While the Braves lost their seventh straight Series game, the Yankees moved within one victory of tying the longest winning streak ever. The record was set by their Murderers' Row teams of 1927, 1928 and 1932.

Up until the Yankees turned from singles hitters into the Bronx Bombers, the Braves were in control.

"It would have been nice to have won tonight," Cox said. "It would have gotten us going real good. This was a big one to lose tonight."

Glavine, scratched from his Game 1 start because of the flu, fortified himself with a plate of ravioli and pitched like a two-time Cy Young Award winner. And Atlanta looked every bit like the team that led the majors with 103 wins.

Bret Boone hit three doubles in the first four innings against Andy Pettitte and every Braves batter had a hit by the fifth. By then, it was 5-1 and the sellout crowd of 56,794 was booing the home team.

Boone could been seen huddling in the dugout with batting coach Don Baylor, checking out what appeared to be hitting charts. During Monday's workout, Baylor held an extended session of batting practice and stressed patience at the plate and emphasized hitting to the opposite field.

It all worked in the early going for a team that hit .121 in the first two games.

Then, the Yankees flexed their muscles.

Curtis hit the 11th game-ending homer in the Series history, the fifth in extra innings. It also was the Yankees' second such shot in this postseason-Bernie Williams did it to Boston in Game 1 of the AL Championship Series.

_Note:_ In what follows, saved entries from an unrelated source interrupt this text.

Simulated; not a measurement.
{"material": "amorphous As₁₃Te₆₃Se₂₄", "nominal_atomic_percent": {"As": 13.0, "Se": 24.0, "Te": 63.0}, "how_its_cells_were_made": "A learned potential (a NEP) cooled 6 melts of about 100 atoms (starting temperature 1200 K) at 0.7 K/ps, under 0.3 GPa, and another, PET-MAD, annealed them. VASP, in r²SCAN+rVV10 without spin, then relaxed each glass's atoms and volume at 0 K. The melts were cooled under a load, which was chosen to bring six trial glasses near their measured densities. So fast a quench leaves more disorder than a real glass has, and the composition may really crystallise or unmix.", "cell": "Number 2 of 6. One cell's values scatter about the glass's.", "atoms_in_the_cell": {"As": 12, "Se": 24, "Te": 62}, "structure": {"method": "A learned potential's quench, last relaxed in r²SCAN+rVV10 by our DFT code.", "cubic_cell_side_angstrom": 14.847, "positions_angstrom": {"As": [[7.84, 9.52, 3.45], [12.54, 11.24, 0.0], [5.89, 12.86, 9.43], [3.39, 5.74, 12.76], [4.68, 0.68, 6.25], [3.34, 2.02, 11.04], [7.79, 2.85, 9.65], [13.5, 12.51, 7.64], [11.09, 8.87, 3.77], [5.26, 5.76, 9.69], [13.41, 12.05, 3.46], [5.7, 6.75, 2.87]], "Se": [[13.08, 14.81, 7.91], [4.22, 8.03, 4.27], [6.21, 11.28, 3.52], [10.34, 6.03, 1.67], [5.87, 0.14, 10.49], [9.84, 10.52, 2.47], [6.73, 8.54, 1.55], [8.85, 3.73, 13.73], [9.09, 1.07, 1.34], [7.84, 12.03, 10.87], [1.38, 3.53, 11.25], [4.43, 9.74, 8.93], [0.22, 9.73, 9.3], [11.53, 11.85, 9.59], [2.64, 0.54, 13.5], [9.81, 1.52, 10.01], [3.6, 14.04, 7.87], [4.8, 6.85, 7.55], [3.11, 6.51, 10.48], [8.44, 5.13, 9.05], [10.68, 12.73, 5.83], [4.09, 11.56, 10.44], [13.42, 0.88, 10.99], [13.35, 9.68, 3.8]], "Te": [[4.52, 12.16, 14.66], [8.91, 6.58, 11.19], [11.67, 8.14, 7.71], [3.49, 10.44, 6.65], [8.2, 2.51, 7.09], [1.78, 9.7, 13.31], [10.56, 10.97, 13.01], [13.88, 6.34, 9.29], [9.62, 12.86, 8.17], [9.77, 0.77, 12.43], [2.46, 0.69, 2.87], [2.34, 10.62, 2.54], [8.2, 5.89, 0.28], [8.63, 12.37, 0.03], [7.62, 6.19, 4.72], [10.7, 9.34, 9.97], [14.68, 0.47, 4.18], [0.35, 12.8, 5.27], [13.31, 5.61, 2.77], [13.08, 3.64, 6.38], [5.61, 3.21, 0.83], [4.83, 0.11, 0.0], [11.12, 14.8, 2.53], [10.95, 5.17, 5.41], [14.52, 5.41, 0.28], [11.38, 3.71, 13.76], [4.79, 4.22, 5.03], [0.35, 12.23, 1.47], [2.28, 2.92, 5.31], [6.26, 11.74, 6.04], [11.71, 0.31, 5.62], [7.47, 13.91, 12.56], [9.4, 8.43, 13.78], [11.92, 5.66, 11.83], [12.72, 13.87, 14.49], [6.23, 2.42, 3.59], [7.33, 14.12, 1.96], [3.45, 4.73, 1.54], [6.54, 8.3, 11.35], [13.91, 10.12, 12.84], [2.18, 12.74, 13.27], [7.08, 7.85, 6.85], [0.77, 12.29, 9.25], [1.25, 3.18, 0.8], [14.6, 2.31, 12.75], [4.33, 3.24, 8.8], [9.85, 3.34, 3.61], [1.61, 8.25, 1.24], [9.92, 9.64, 6.04], [4.07, 13.83, 4.31], [1.89, 6.98, 3.84], [12.37, 2.68, 2.46], [0.83, 9.11, 6.88], [11.78, 7.73, 0.27], [2.0, 4.46, 7.66], [13.92, 13.35, 11.93], [7.24, 14.75, 6.47], [12.31, 4.07, 9.42], [5.27, 3.94, 12.48], [14.5, 6.12, 6.47], [5.0, 7.75, 13.55], [1.84, 0.56, 9.13]]}}, "density": {"method": "The volume that VASP's r²SCAN+rVV10 gave after the learned potential's quench.", "known_error": "It was about 4% under the measured density in 32 chalcogenide glasses and films.", "g_per_cm3": 5.43}, "thermal_conductivity": {"method": "Calculated by the harmonic theory of Allen and Feldman, in r²SCAN+rVV10 without spin, by our plane-wave PAW DFT code. That relaxed the cell's atoms again at its volume, to 0.003 eV/Å, and found its force constants by perturbation theory, at 300 eV and Γ. They were interpolated to 4×4×4 wavevectors. The long-ranged forces of the Born charges are left out in this cell, where the filled and empty levels at that k-point, which may be a defect's, lie within 0.5 eV, and the levels there are smeared by 0.05 eV. A mode's diffusivity sums its couplings to the others by the heat flux, and we gave that sum's delta function a Gaussian's standard deviation of 0.28 meV, which is four spacings of the lower half of the modes. The modes have Bose–Einstein statistics, and the structure is frozen at every temperature. Anharmonicity, the long free paths of sound waves, any electrons' heat and a film's interfaces are left out.", "known_error": "It usually reads low, and it failed its check on changes. For about 35 chalcogenide glasses and films at room temperature, it gave a median of about 0.75 of the measured value, and 0.6 to 1.15 for eight in ten. Most bulk selenides read about 0.7, as did Ge₂Sb₂Te₅, the best-measured film, while one laboratory's films and two Te-rich glasses mostly read high. It followed the changes among bulk Ge–Ga–Se glasses, but among like tellurides it did worse than assuming none. Other temperatures are unchecked, and many such glasses soften or crystallise below 600 K.", "at_300_k_w_per_m_k": 0.135, "along_x_y_and_z_at_300_k_w_per_m_k": [0.132, 0.142, 0.132], "by_temperature_w_per_m_k": {"100 K": 0.128, "150 K": 0.132, "200 K": 0.134, "250 K": 0.135, "300 K": 0.135, "400 K": 0.136, "500 K": 0.136, "600 K": 0.136}}, "run_times": ["r²SCAN+rVV10 relaxation, perturbation theory and Allen–Feldman sums in our DFT code (98 atoms): 1,070 s on 16 vCPUs (AMD EPYC)."]}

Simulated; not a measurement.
{"formula": "CrHfN", "space_group": "P4/nmm", "property": "optical response and colour of a metal", "method": {"name": "r²SCAN", "program": "dft", "known_error": "In our tests on 21 metals, its reflectance near 633 nm missed the measured one by 4 percentage points in the median, but by 19 to 28 in copper, TiN and AuAl₂, and in an earlier test by 38 in VN."}, "notes": ["The spectrum is that of independent particles, without local fields or spin–orbit coupling. The free electrons' damping isn't calculated, but taken as 0.1 eV. The transitions between bands are smeared by 0.1 eV, and their lifetimes, which would smooth peaks and dips, are left out.", "A reflectance is a flat surface's at normal incidence, and the colour is that of its mirror reflection in daylight. They and ε are means over polarisations. The film is free-standing and has that mean ε, and the sunlight is AM1.5G. The sphere is far smaller than the wavelength, and a value for a range is a mean over photon energy. The dip is the lowest clear local minimum from 390 to 750 nm, and its place is only rough.", "These are the figures of the magnetic order that is given, and can change much with that order. The plasma energy and colour can be far off if the moments are false.", "The lowest plasmon is taken as the first energy at which ε₁ rises through zero with an ε₂ under 2, or under 5 if that zero is sharp. The strongest peak of energy loss can lie far higher. Over 8 eV ε₁ often grazes zero, so the plasmon can be many eV wide, and another zero could have counted. Its energy hasn't been tested against measurement.", "The remaining notes are on the crystal's structure and ground state.", "r²SCAN can give a metal moments that are too large, or that the real one lacks, and can choose the wrong order.", "r²SCAN puts the magnetic metals Cr, Fe and Co too low in energy beside many of their compounds, so this crystal's energy above the hull may be too high."], "structure": {"origin_choice": 2, "cell": {"a": 3.132, "c": 7.457}, "sites": [["Cr", "2c", 0.25, 0.25, 0.0814], ["Hf", "2c", 0.25, 0.25, 0.6646], ["N", "2c", 0.25, 0.25, 0.3613]], "relaxed_in": "r²SCAN", "starting_structure": "a calculated one from the Alexandria database"}, "values": {"unscreened_plasma_energy_of_free_electrons_eV": 3.71, "least_unscreened_plasma_energy_over_polarisations_eV": 1.11, "polarisation_of_plasmon_and_onset": "across c", "lowest_plasmon_eV": 18.21, "interband_onset_eV": null, "reflectance_percent": {"450 nm": 47, "550 nm": 49, "633 nm": 48, "650 nm": 47}, "permittivity_at_633_nm": {"ε1": 7.1, "ε2": 18}, "dip_in_reflectance": {"wavelength_nm": 740, "reflectance_percent": 40}, "interband_ε2": {"0.5 eV": 35, "0.75 eV": 23, "1 eV": 25, "1.25 eV": 23, "1.5 eV": 15, "2 eV": 18, "3 eV": 13, "5 eV": 7.8}, "colour_CIELAB": {"L*": 75, "a*": -1, "b*": 2, "C*": 2}, "sunlight_absorbed_by_an_opaque_piece_percent": 50, "daylight_through_a_10_nm_film_percent": 27, "width_of_hyperbolic_range_eV": 0.08, "absorption_of_a_small_sphere_in_water_um2_per_um3": {"400 to 700 nm": 14, "700 to 1350 nm": 6.5}, "mean_interband_ε2_from_800_to_2500_nm": 23}, "ground_state": {"method": "r²SCAN", "program": "dft", "energy_above_hull_meV_per_atom": 68, "magnetic_order": "antiferromagnetic"}, "notes_on_the_results": {"notes": ["The free electrons' plasma energy is 3.71 eV (4.5 across c and 1.1 along c). The plasmon is given for light polarised across c, where the crystal conducts best. That polarisation's ε₁ first rises through zero at 0.82 eV, but with an ε₂ of 15 that is too damped to count as a plasmon. The lowest zero that is sharp, or has little loss, is the plasmon at 18.21 eV.", "Up to 8 eV, the mean ε₂ of the transitions between bands has local peaks of 34 at 0.5 eV, 18 at 2.0 eV and 9.2 at 6.2 eV. For light polarised across c, the ε₂ of the transitions between bands is already over 1 at 0.3 eV, the lowest energy that is looked at, so no onset is given. A clear window, in which it stays under 1 just above the plasmon, is looked for only where the plasmon lies under 5 eV.", "At 633 nm, by axis, ε is 3.8 + 23i across c and 14 + 7.8i along c. Depending on the polarisation, it reflects 54% across c and 37% along c, a contrast of 17 points.", "Between 0.5 and 5 eV, a small sphere of it in water absorbs with its most prominent peak at 4.68 eV, where its cross-section for each volume is 56 μm² per μm³ and ε is 0.18 + 6.1i for the polarisation that absorbs most. The sphere's plasmon needs ε₁ near −3.5 and a small ε₂.", "From 0.3 eV, the lowest energy that is looked at, to 0.38 eV the crystal is hyperbolic: ε₁ is negative for one polarisation and positive for another, and in both larger in size than ε₂. The loss matters least at 0.30 eV, where ε is −163 + 83i across c and 69 + 42i along c. Its upper end is set by the positive ε₁, and just beyond it ε is 56 + 59i along c."]}, "run_times": {"this_property": ["r²SCAN single point with independent-particle optics (12 atoms, 648 k-points, 180 bands, k·p interpolation between the k-points, spin-polarised): 1.9 min on 16 vCPUs (AMD EPYC)."]}}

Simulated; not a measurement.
{"material": "amorphous Sn₅₉In₄₁ oxide", "nominal_atomic_percent": {"In": 14.67, "O": 64.22, "Sn": 21.11}, "how_its_cells_were_made": "The learned potential PET-MAD-S 1.6 cooled 6 melts of about 100 atoms (starting temperature 3300 to 3800 K) at 73 to 250 K/ps, with its pressure corrected to DFT's, to 45% of their starting temperature, and then to 300 K in a few ps. VASP, in r²SCAN+rVV10 without spin, then relaxed each glass's atoms and volume at 0 K. Springs kept the hot anions from pairing. So fast a quench leaves more disorder than a real glass has, and the composition may really crystallise or unmix.", "cell": "Number 6 of 6. One cell's values scatter about the glass's.", "atoms_in_the_cell": {"In": 16, "O": 66, "Sn": 21}, "structure": {"method": "A learned potential's quench, last relaxed in r²SCAN+rVV10 by our DFT code.", "cubic_cell_side_angstrom": 10.972, "positions_angstrom": {"In": [[1.97, 9.26, 1.9], [10.0, 9.08, 8.07], [7.24, 7.47, 8.71], [8.3, 4.19, 3.8], [6.93, 9.57, 5.88], [4.56, 10.88, 10.51], [2.05, 8.77, 9.52], [4.38, 5.65, 9.54], [2.73, 2.12, 2.12], [8.8, 4.05, 8.95], [7.76, 5.5, 0.78], [3.15, 4.07, 4.6], [7.42, 0.75, 8.29], [8.25, 9.6, 0.27], [1.79, 3.62, 9.34], [6.52, 2.12, 5.5]], "O": [[7.81, 9.77, 2.4], [8.0, 0.41, 6.13], [8.97, 4.09, 1.91], [9.74, 5.22, 10.6], [8.04, 5.68, 7.92], [10.87, 3.77, 8.37], [8.84, 10.51, 9.25], [6.36, 6.65, 10.47], [4.16, 6.3, 4.96], [4.94, 1.11, 6.57], [4.18, 7.87, 9.46], [6.52, 7.99, 4.63], [6.85, 2.7, 7.49], [8.76, 7.52, 1.22], [1.25, 1.6, 9.63], [8.96, 2.01, 9.03], [7.4, 5.27, 5.4], [0.41, 1.72, 6.6], [1.69, 4.22, 0.45], [5.6, 8.13, 2.3], [0.46, 8.64, 3.23], [1.8, 4.61, 6.2], [7.13, 3.95, 10.5], [6.19, 9.5, 10.77], [7.14, 5.84, 2.73], [0.99, 8.31, 0.27], [10.06, 10.63, 0.68], [2.89, 2.47, 7.81], [4.31, 3.51, 9.96], [9.29, 2.83, 5.53], [4.38, 1.46, 0.97], [4.67, 9.35, 5.72], [9.23, 7.46, 4.28], [5.07, 4.77, 7.87], [3.69, 4.0, 2.49], [2.37, 5.56, 8.81], [3.49, 9.37, 0.47], [10.52, 5.81, 6.99], [5.92, 0.15, 4.21], [1.67, 5.29, 3.59], [7.11, 1.22, 0.88], [3.21, 1.88, 4.17], [5.69, 7.27, 7.27], [2.59, 8.15, 7.44], [0.24, 6.1, 1.67], [9.12, 1.02, 3.4], [10.32, 2.19, 0.54], [1.66, 0.36, 1.59], [3.92, 6.21, 0.5], [6.92, 2.61, 3.56], [6.32, 9.75, 7.94], [0.39, 7.52, 8.8], [4.98, 3.72, 5.58], [10.09, 5.09, 4.63], [0.57, 10.34, 8.81], [10.44, 9.97, 6.16], [5.67, 1.34, 9.41], [0.68, 2.76, 2.67], [0.44, 0.29, 4.09], [2.98, 7.44, 2.62], [3.37, 10.44, 8.75], [3.06, 9.7, 3.84], [8.98, 8.07, 9.76], [1.01, 7.52, 5.49], [8.4, 8.21, 6.93], [2.31, 10.68, 6.18]], "Sn": [[10.33, 0.88, 9.98], [4.85, 2.75, 7.94], [7.23, 0.72, 2.77], [8.89, 6.42, 6.08], [1.81, 0.75, 7.84], [5.6, 5.58, 6.14], [1.45, 6.47, 7.26], [3.94, 0.25, 5.02], [4.99, 7.96, 0.42], [4.45, 8.89, 7.68], [9.92, 0.87, 5.39], [2.6, 5.57, 1.83], [0.17, 6.66, 3.75], [10.92, 3.79, 6.35], [10.78, 0.93, 2.19], [1.08, 9.52, 4.98], [10.8, 4.01, 1.26], [7.65, 7.78, 2.97], [10.43, 7.11, 10.86], [5.81, 2.59, 0.09], [4.42, 8.02, 3.97]]}}, "density": {"method": "The volume that VASP's r²SCAN+rVV10 gave after the learned potential's quench.", "known_error": "It was 4% from the measured density (root mean square) in 45 oxide glasses and dense films.", "g_per_cm3": 6.77}, "thermal_conductivity": {"method": "Calculated by the harmonic theory of Allen and Feldman, in r²SCAN+rVV10 without spin, by our plane-wave PAW DFT code. That relaxed the cell's atoms again at its volume, to 0.003 eV/Å, and found its force constants by perturbation theory, at 500 eV and Γ. They were interpolated to 4×4×4 wavevectors, with the long-ranged forces of the Born charges. A mode's diffusivity sums its couplings to the others by the heat flux, and we gave that sum's delta function a Gaussian's standard deviation of 1 meV, which is four spacings of the lower half of the modes. The modes have Bose–Einstein statistics, and the structure is frozen at every temperature. Anharmonicity, the long free paths of sound waves, any electrons' heat and a film's interfaces are left out.", "known_error": "It usually reads low, and it failed its check on films. For about 55 bulk oxide glasses at room temperature, it gave a median 0.8 of the measured value, and 0.65 to 1.1 for eight in ten. About a quarter of those were measured as diffusivities, which we multiplied by our own heat capacities. For 19 oxide and nitride films the median was 0.8 too, but that range was 0.5 to 1.6, and it predicted the changes between one laboratory's films no better than assuming none. In–Zn and In–Ga–Zn oxides read 0.45 to 0.75, and no oxide of Hf or Zr could be checked. Other temperatures are nearly unchecked, and the cold values can be much lower still, as Si₃N₄'s was at 100 K.", "at_300_k_w_per_m_k": 0.839, "along_x_y_and_z_at_300_k_w_per_m_k": [0.788, 0.895, 0.833], "by_temperature_w_per_m_k": {"100 K": 0.448, "150 K": 0.601, "200 K": 0.709, "250 K": 0.786, "300 K": 0.839, "400 K": 0.904, "500 K": 0.939, "600 K": 0.96}}, "dielectric_response": {"method": "Perturbation theory in r²SCAN+rVV10 by our DFT code, on a shifted 2×2×2 mesh, with the ions' part from the harmonic modes at Γ. One soft mode can dominate that part in a cell.", "known_error": "These weren't themselves checked against measurements. In 356 oxide cells both constants were a median 2% above those of a method in VASP, whose static constant erred by about 25% against measured oxides. That one was 1.6 to 1.8 times too high for five of nine films with much La or Zr, and only 0.4 to 0.6 of the four highest measured constants, those of Nb₂O₅, SrTa₂O₆, LaLuO₃ and a bismuth borate.", "electronic_dielectric_constant": 4.42, "static_dielectric_constant": 14.5, "mean_born_charges_e": {"In": 3.37, "O": -2.12, "Sn": 4.08}}, "notes_on_the_results": {"remarks": ["2 of the 6 melts showed Bragg peaks at first, and ended amorphous only when cooled again, faster."]}, "run_times": ["r²SCAN+rVV10 relaxation, perturbation theory with a field and Allen–Feldman sums in our DFT code (103 atoms): 710 s on 16 vCPUs (AMD EPYC)."]}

Curtis hit New York's first home run of the Series, a solo shot with two outs in the fifth. Martinez made it 5-3 with a solo drive in the seventh, and Glavine dropped his head in disgust.

Joe Girardi opened the eighth inning with a single and Knoblauch followed with a high drive to right field. Jordan jumped at the wall and the ball bounced out of his glove and into the stands for a tying home run.

"I knew I hit it pretty good," Knoblauch said. "Jordan, who's a great outfielder, jumped and I prayed, 'Come on.' I got a break."

Last October, Knoblauch struck for a tying, three-run homer in the seventh inning of Game 1 against San Diego's Donne Wall.

"We got beat with a pop to right field," Cox said.

Knoblauch's homer brought John Rocker running from the bullpen, and Derek Jeter promptly singled. Paul O'Neill tried to sacrifice, but popped it up and then committed a more costly mistake.

With O'Neill standing at the plate and shaking his head in anger, the Braves let the ball drop and turned a double play.

Boone became the first player to hit three doubles in a Series game since Junior Gilliam for Brooklyn in 1953. Frank Isbell hit a record four for the Chicago White Sox in 1906.

Gerald Williams led off the game by reaching out and flaring a single to right field and Boone also went the opposite way, doubling off the wall in right.

Chipper Jones followed with a grounder that third baseman Scott Brosius bobbled, giving him no chance at the plate and leaving him only with a play at first as Williams scored.

The Yankees needed just five pitches to tie it. Knoblauch opened with a liner that popped loose from Jordan's outstretched glove for a two-base error. He moved up on Jeter's fly ball and scored on O'Neill's single.

While Glavine settled down quickly, Pettitte never got into a groove.

The Series win was the 11th in a row for manager Joe Torre, breaking the record set by Joe McCarthy of the Yankees.

New York won in its 200th World Series game - the Yankees are 120-79-1 overall, with the St. Louis Cardinals' total of 96 games ranking second.